- Exercise
Decide whether each of these statements agrees with the article on Android UI jank and ANR, answering yes or no and quoting the exact words that settle it. 1. LooperMonitor is a tool with high overhead. 2. Choreographer requests a VSync signal from the hardware. 3. Jank comes from the Looper‑MessageQueue mechanism, but ANR does not.

- Excerpted text

===

Understanding and Solving Android UI Jank and ANR with MDAP LooperMonitor
The article explains how Android UI jank and ANR stem from the Looper‑MessageQueue, and introduces MDAP’s LooperMonitor—a low‑overhead tool that records each message’s target, timing and stack, aggregates data across multiple loopers, visualizes it, and enables developers to quickly pinpoint and resolve the exact cause of stalls.
Jank and ANR (Application Not Responding) are critical performance problems for Android client developers. Jank manifests as dropped frames, stuttered scrolling, or slow touch response, while ANR appears when the main thread is blocked for several seconds, causing the system to show an "Application not responding" dialog.
Both issues stem from the Android Looper‑MessageQueue mechanism. The Looper continuously pulls Message objects from the MessageQueue and dispatches them to their targets. UI rendering, system component scheduling, and developer‑defined Handler messages are all processed through this loop.
The UI rendering path is driven by Choreographer , which requests a VSync signal from the hardware, creates a doFrame message, and posts it to the main thread queue. A doFrame message must finish within one VSync interval (≈16 ms) to keep the device at full frame rate. If the message exceeds the interval, the next VSync cannot be requested in time, a frame is dropped, and the app feels sluggish.
ANR occurs when a critical system message (e.g., service creation, input dispatch) cannot be processed within a predefined timeout (5 s for input, up to 20 s for foreground services). The timeout is set by the system when it posts a "bomb" message such as MessageQueue.nativePollOnce . If the bomb fires, the system reports an ANR.
Most APM SDKs capture ANR by listening for the ANR signal and dumping the current thread stack. This post‑mortem approach often yields stacks that point to generic locations like MessageQueue.nativePollOnce , which are not helpful for root‑cause analysis.

===

- Data extract
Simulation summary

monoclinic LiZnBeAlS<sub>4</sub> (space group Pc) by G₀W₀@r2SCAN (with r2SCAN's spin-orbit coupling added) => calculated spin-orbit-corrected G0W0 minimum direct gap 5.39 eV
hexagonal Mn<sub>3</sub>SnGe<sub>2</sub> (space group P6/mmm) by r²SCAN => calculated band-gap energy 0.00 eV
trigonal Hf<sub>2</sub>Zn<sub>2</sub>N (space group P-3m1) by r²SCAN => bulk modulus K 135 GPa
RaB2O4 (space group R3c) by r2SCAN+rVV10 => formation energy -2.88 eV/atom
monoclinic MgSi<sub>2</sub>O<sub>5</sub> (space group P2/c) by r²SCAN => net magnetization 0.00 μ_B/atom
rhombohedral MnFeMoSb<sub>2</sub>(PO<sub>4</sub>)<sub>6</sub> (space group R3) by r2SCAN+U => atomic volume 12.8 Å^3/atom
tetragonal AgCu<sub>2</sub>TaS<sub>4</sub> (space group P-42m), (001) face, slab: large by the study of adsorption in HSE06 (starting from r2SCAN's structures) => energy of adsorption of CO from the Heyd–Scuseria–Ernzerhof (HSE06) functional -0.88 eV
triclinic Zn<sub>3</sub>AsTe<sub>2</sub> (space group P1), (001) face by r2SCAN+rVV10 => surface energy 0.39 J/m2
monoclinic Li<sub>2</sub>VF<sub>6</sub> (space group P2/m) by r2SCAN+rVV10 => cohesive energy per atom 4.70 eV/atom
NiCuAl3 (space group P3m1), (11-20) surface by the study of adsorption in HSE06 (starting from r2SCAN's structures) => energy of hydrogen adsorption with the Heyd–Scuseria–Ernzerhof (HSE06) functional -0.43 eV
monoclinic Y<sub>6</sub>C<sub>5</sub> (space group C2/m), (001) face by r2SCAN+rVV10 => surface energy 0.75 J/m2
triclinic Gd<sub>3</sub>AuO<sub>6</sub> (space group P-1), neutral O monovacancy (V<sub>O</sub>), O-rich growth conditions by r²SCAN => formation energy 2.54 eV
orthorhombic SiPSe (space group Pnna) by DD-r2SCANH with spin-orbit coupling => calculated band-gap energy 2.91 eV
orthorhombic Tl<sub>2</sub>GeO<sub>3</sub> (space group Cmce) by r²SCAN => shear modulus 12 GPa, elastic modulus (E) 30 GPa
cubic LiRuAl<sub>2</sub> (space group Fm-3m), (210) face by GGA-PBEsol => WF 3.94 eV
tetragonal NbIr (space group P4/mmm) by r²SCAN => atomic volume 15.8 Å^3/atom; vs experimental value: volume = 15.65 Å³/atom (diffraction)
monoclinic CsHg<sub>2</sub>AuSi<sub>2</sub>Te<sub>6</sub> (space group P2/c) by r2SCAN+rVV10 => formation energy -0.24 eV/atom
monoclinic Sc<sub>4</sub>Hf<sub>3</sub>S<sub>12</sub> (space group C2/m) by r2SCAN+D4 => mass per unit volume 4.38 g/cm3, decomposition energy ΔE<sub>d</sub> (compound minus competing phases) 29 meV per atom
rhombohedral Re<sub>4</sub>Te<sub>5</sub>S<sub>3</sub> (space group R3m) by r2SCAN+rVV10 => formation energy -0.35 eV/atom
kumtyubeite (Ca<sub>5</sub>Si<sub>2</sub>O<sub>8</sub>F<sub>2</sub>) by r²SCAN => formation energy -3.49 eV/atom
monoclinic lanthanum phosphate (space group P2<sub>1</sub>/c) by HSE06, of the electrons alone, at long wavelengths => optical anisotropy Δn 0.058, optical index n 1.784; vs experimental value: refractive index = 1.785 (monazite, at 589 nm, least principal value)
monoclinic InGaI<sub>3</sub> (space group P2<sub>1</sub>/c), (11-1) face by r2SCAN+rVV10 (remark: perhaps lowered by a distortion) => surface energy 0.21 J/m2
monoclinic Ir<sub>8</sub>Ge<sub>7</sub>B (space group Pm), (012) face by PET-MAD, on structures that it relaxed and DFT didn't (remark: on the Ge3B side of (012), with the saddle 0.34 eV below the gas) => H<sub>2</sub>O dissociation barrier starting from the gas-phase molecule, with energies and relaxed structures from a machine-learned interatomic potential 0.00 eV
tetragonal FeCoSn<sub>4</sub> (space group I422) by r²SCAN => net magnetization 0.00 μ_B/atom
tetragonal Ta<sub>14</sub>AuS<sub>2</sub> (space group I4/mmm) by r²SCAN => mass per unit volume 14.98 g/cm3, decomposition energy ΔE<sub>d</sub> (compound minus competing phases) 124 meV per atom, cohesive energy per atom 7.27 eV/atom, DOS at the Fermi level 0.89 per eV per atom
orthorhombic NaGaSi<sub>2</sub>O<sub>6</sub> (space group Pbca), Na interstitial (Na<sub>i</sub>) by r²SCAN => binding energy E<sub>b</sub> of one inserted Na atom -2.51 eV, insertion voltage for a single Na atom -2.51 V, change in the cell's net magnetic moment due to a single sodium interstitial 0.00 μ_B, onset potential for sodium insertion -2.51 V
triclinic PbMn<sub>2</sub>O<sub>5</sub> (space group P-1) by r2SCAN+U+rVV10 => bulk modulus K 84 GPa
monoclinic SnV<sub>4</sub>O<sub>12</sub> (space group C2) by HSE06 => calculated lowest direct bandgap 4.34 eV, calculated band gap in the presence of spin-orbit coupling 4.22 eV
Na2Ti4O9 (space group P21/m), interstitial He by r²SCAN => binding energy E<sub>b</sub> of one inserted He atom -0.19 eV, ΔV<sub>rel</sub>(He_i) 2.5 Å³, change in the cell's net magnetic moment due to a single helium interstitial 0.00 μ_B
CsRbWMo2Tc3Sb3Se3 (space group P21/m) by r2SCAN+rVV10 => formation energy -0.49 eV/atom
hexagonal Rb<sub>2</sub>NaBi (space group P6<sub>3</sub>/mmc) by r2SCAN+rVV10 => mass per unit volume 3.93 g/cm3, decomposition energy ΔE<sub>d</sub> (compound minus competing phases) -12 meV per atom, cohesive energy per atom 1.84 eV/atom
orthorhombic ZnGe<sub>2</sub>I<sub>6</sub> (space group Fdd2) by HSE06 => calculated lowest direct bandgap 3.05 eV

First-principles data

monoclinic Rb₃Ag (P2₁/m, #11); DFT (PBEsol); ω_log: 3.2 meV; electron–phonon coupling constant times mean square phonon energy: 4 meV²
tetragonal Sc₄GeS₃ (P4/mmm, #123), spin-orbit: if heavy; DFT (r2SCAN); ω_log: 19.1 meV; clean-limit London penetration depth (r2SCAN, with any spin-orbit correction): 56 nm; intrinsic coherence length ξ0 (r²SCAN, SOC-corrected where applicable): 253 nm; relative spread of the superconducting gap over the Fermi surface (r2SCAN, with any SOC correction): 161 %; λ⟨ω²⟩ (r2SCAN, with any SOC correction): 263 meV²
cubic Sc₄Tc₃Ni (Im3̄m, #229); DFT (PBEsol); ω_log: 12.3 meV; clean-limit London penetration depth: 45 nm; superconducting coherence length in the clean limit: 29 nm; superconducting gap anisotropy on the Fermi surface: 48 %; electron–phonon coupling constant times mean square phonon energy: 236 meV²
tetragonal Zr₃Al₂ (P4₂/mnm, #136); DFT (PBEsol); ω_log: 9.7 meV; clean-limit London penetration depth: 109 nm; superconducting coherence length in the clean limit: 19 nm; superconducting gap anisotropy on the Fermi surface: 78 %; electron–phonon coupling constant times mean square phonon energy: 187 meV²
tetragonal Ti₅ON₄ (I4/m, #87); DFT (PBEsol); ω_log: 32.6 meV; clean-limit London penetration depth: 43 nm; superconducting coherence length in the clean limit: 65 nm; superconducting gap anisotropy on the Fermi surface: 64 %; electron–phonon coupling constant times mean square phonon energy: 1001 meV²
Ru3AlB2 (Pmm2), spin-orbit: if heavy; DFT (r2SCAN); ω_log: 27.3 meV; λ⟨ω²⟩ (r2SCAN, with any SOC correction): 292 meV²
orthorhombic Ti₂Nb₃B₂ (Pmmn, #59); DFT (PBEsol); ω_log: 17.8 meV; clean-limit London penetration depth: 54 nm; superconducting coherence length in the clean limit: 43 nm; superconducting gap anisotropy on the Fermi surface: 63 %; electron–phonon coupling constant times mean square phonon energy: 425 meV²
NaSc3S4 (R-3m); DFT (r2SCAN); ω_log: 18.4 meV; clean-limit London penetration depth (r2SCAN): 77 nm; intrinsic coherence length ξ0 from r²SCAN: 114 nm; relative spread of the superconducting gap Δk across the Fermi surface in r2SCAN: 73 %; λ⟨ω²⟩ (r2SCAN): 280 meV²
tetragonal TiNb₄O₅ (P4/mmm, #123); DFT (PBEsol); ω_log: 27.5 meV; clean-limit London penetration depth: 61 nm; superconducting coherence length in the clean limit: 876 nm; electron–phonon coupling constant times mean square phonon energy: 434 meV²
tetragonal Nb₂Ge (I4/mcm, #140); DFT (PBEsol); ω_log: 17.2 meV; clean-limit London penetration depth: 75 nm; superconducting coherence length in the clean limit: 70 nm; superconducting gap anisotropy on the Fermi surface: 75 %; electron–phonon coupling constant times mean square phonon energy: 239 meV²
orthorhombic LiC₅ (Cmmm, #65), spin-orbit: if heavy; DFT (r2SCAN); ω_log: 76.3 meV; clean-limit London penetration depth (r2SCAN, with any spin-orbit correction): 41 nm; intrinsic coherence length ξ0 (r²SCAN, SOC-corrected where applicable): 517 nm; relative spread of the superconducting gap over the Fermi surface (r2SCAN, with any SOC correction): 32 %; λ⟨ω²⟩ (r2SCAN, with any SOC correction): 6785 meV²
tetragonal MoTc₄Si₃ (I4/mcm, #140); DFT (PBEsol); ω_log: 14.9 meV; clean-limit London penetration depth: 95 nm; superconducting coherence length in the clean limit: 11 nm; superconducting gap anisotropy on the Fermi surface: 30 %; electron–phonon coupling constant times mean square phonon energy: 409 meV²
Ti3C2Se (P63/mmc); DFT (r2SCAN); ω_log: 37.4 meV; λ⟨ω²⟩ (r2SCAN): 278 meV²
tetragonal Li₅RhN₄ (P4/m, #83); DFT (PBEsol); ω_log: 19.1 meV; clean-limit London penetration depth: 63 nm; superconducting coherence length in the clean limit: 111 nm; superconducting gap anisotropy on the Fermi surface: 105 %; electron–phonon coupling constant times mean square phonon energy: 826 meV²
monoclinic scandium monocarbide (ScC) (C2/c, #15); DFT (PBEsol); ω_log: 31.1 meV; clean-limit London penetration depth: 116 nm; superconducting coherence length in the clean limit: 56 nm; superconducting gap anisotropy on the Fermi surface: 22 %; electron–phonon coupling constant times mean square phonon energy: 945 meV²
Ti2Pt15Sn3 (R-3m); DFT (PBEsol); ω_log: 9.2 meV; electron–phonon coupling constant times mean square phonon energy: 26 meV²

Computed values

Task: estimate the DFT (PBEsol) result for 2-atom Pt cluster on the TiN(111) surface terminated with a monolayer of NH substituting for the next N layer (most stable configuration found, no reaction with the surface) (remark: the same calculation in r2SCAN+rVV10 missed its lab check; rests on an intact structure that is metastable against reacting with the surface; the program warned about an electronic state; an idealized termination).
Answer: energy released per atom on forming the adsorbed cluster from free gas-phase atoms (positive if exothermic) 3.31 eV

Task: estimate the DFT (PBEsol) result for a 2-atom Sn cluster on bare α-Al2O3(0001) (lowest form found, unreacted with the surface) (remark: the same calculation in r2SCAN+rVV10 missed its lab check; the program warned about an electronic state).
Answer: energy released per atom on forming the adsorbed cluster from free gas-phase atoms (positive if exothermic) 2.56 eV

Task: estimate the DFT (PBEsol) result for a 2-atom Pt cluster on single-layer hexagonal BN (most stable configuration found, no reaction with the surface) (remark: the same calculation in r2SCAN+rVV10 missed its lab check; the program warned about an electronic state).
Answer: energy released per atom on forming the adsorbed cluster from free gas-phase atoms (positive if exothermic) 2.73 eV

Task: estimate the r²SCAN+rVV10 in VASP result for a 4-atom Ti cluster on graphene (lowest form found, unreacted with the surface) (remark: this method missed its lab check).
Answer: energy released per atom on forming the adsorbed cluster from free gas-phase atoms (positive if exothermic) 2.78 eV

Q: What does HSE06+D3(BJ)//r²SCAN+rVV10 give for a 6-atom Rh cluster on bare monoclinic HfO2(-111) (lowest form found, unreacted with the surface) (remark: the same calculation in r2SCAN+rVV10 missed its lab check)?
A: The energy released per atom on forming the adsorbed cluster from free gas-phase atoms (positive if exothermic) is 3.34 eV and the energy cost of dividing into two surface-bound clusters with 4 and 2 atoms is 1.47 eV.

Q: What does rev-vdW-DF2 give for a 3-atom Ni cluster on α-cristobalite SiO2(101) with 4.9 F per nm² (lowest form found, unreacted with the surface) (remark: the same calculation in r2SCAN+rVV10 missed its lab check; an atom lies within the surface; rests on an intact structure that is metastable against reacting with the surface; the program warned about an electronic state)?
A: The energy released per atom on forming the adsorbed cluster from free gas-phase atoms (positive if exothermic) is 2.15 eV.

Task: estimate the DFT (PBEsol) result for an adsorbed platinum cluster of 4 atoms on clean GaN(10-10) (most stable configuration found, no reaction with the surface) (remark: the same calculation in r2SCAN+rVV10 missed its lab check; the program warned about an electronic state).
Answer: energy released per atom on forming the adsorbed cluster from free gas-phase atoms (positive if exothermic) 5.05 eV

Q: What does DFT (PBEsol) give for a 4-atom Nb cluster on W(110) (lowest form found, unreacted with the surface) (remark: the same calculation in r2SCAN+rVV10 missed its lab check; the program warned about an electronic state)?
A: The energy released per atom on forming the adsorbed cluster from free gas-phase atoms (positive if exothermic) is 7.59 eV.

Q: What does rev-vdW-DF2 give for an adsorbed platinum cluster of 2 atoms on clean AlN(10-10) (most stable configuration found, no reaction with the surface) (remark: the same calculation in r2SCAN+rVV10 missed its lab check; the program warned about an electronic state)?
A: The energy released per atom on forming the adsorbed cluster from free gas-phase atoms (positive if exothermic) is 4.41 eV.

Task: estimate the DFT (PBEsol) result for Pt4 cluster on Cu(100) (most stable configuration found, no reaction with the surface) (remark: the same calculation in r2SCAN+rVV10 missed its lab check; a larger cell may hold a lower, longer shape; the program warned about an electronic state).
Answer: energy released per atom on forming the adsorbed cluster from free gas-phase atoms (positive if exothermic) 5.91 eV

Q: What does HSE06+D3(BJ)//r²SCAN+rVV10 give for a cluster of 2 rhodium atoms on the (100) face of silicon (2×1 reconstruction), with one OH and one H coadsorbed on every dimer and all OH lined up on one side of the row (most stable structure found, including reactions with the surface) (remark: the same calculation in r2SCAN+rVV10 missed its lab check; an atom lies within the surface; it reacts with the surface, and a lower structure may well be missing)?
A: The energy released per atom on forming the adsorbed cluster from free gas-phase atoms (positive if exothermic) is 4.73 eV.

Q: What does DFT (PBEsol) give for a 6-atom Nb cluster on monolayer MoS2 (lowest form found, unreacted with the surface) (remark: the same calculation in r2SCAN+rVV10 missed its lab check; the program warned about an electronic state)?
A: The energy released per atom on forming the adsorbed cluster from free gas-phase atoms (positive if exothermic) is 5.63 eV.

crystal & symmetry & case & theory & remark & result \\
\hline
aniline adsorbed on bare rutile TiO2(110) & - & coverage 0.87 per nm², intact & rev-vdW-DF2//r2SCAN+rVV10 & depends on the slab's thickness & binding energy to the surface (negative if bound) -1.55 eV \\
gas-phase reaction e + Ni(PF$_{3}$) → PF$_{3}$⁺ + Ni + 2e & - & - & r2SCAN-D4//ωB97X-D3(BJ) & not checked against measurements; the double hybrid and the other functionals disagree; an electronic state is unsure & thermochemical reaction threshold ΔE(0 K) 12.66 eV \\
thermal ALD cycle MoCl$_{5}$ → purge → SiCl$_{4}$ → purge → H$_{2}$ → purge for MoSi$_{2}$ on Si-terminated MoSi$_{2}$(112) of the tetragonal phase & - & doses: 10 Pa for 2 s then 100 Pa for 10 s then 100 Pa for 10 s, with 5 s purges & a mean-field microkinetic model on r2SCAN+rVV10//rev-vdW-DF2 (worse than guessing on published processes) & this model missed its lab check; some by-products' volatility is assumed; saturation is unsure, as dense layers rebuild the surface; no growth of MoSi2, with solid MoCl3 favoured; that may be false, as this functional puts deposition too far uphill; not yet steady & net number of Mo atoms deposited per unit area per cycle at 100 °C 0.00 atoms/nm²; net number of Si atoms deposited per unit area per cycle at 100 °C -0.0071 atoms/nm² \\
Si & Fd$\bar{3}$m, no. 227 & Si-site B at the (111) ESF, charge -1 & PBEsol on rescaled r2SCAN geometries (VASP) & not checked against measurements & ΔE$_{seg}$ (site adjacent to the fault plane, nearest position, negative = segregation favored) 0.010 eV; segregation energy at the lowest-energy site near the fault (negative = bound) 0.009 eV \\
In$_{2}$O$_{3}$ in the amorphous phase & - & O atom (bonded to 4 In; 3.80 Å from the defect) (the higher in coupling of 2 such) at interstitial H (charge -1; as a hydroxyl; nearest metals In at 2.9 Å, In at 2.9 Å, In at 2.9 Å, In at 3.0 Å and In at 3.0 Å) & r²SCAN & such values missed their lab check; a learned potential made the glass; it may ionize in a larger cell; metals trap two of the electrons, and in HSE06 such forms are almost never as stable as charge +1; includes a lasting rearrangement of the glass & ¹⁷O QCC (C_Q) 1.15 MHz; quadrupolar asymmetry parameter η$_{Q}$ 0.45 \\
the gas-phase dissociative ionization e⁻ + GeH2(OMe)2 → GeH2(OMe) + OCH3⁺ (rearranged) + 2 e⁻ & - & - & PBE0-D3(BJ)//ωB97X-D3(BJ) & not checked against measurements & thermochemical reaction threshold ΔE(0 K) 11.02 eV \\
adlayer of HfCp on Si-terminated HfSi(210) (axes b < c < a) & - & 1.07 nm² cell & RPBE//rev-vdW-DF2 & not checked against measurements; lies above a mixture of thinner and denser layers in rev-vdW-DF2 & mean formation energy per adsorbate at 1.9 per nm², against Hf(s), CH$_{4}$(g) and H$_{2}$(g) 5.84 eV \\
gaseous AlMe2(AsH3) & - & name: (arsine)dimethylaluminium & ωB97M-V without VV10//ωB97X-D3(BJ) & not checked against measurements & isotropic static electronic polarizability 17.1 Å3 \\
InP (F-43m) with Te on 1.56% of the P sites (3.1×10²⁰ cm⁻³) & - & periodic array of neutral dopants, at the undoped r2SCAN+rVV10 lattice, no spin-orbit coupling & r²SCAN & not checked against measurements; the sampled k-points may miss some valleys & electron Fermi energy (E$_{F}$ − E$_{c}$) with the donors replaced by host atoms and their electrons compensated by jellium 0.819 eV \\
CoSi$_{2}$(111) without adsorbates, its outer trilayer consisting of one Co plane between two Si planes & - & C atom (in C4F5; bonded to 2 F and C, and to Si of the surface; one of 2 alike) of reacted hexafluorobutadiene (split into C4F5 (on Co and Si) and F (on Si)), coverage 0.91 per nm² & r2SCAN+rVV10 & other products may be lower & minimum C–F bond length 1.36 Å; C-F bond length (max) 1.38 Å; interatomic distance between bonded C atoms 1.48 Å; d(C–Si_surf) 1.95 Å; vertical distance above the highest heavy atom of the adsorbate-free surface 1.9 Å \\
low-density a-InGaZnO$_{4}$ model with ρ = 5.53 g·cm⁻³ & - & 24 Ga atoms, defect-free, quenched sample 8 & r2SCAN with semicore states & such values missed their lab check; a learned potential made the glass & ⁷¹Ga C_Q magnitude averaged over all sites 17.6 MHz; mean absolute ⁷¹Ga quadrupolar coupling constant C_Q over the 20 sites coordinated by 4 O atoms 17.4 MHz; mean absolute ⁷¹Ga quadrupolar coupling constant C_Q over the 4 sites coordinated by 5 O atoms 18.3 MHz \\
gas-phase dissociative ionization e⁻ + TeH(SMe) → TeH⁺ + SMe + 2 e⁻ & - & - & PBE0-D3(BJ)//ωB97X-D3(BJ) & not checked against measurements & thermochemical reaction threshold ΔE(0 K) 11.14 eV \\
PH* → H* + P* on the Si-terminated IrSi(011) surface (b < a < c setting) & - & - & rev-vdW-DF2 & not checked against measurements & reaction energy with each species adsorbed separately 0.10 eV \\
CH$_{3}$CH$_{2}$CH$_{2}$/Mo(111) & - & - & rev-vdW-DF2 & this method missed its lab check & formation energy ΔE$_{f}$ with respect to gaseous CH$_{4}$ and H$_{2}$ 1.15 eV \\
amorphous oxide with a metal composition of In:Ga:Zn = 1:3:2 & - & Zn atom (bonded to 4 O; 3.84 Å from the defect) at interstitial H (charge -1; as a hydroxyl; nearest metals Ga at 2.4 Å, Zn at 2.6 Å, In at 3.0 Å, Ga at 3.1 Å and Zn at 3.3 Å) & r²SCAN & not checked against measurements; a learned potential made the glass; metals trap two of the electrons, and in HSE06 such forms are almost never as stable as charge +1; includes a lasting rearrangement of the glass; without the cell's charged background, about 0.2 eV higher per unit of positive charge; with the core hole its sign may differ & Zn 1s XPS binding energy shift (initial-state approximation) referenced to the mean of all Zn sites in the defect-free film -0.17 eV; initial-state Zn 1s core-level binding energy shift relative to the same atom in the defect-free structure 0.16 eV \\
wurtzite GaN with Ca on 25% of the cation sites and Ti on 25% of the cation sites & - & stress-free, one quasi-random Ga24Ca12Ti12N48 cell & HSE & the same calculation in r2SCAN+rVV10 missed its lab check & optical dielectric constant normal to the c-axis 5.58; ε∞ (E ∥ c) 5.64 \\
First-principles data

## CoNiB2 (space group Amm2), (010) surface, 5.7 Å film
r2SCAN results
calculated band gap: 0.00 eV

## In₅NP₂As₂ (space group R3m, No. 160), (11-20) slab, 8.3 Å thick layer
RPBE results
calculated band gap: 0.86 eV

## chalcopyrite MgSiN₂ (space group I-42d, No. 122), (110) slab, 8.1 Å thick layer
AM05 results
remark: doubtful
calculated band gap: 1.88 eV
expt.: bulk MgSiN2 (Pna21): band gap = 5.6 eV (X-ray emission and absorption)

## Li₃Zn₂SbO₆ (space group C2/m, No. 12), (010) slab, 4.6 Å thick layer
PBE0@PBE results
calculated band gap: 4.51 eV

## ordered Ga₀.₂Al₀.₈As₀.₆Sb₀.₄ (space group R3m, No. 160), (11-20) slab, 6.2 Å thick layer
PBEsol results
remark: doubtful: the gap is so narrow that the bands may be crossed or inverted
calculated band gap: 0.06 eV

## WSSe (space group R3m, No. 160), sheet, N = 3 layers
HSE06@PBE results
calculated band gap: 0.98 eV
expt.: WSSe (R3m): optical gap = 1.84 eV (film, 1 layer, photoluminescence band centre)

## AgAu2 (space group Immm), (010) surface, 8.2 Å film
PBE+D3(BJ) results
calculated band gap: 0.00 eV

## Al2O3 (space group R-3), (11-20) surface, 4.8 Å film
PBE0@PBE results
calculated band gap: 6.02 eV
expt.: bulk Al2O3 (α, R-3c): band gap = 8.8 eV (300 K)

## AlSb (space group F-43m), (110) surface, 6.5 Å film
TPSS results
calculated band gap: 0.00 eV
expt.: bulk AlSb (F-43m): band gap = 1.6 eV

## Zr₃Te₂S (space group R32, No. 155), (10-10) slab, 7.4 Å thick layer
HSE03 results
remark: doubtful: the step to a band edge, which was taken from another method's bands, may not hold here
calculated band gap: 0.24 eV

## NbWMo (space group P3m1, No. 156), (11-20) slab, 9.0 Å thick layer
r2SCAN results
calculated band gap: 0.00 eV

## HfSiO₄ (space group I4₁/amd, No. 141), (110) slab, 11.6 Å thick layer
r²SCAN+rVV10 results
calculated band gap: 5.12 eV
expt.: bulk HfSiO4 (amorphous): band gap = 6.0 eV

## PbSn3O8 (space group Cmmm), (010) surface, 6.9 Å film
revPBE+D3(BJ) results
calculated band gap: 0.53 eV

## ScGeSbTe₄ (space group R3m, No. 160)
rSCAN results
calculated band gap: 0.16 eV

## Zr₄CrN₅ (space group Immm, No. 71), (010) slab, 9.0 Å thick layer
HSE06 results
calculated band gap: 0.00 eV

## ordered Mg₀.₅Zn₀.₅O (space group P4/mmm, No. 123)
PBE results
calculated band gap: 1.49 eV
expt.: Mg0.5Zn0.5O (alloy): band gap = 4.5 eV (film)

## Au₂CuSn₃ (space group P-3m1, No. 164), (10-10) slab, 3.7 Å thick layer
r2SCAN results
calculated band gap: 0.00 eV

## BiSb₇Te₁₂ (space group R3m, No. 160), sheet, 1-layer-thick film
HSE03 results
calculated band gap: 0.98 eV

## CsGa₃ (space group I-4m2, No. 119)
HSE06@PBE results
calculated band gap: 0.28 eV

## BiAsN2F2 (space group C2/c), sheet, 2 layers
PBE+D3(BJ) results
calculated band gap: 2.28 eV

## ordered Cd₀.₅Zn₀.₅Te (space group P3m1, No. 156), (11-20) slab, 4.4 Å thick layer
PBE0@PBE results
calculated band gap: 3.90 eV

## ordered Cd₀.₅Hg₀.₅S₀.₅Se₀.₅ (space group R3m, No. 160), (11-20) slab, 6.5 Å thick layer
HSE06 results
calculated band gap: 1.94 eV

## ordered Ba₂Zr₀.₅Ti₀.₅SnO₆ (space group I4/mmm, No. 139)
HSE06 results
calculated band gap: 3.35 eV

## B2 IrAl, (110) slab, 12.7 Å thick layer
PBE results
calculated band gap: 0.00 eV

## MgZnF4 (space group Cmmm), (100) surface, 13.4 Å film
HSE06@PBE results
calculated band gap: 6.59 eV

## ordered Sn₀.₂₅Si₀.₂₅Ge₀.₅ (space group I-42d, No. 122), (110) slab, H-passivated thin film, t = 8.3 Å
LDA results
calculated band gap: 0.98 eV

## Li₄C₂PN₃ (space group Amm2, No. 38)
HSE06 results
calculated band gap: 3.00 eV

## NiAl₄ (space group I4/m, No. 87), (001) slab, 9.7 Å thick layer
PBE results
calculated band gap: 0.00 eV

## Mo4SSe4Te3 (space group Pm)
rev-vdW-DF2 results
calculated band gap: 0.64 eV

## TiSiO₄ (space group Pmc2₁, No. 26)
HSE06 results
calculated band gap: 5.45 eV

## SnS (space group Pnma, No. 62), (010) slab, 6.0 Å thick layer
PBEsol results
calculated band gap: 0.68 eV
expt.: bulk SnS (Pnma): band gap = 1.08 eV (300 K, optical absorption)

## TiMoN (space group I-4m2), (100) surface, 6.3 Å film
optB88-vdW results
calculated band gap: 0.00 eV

===

- Solution to the problem
1. No: "a low‑overhead tool that records each message’s target, timing and stack".
2. Yes: "driven by Choreographer , which requests a VSync signal from the hardware".
3. No: "Both issues stem from the Android Looper‑MessageQueue mechanism."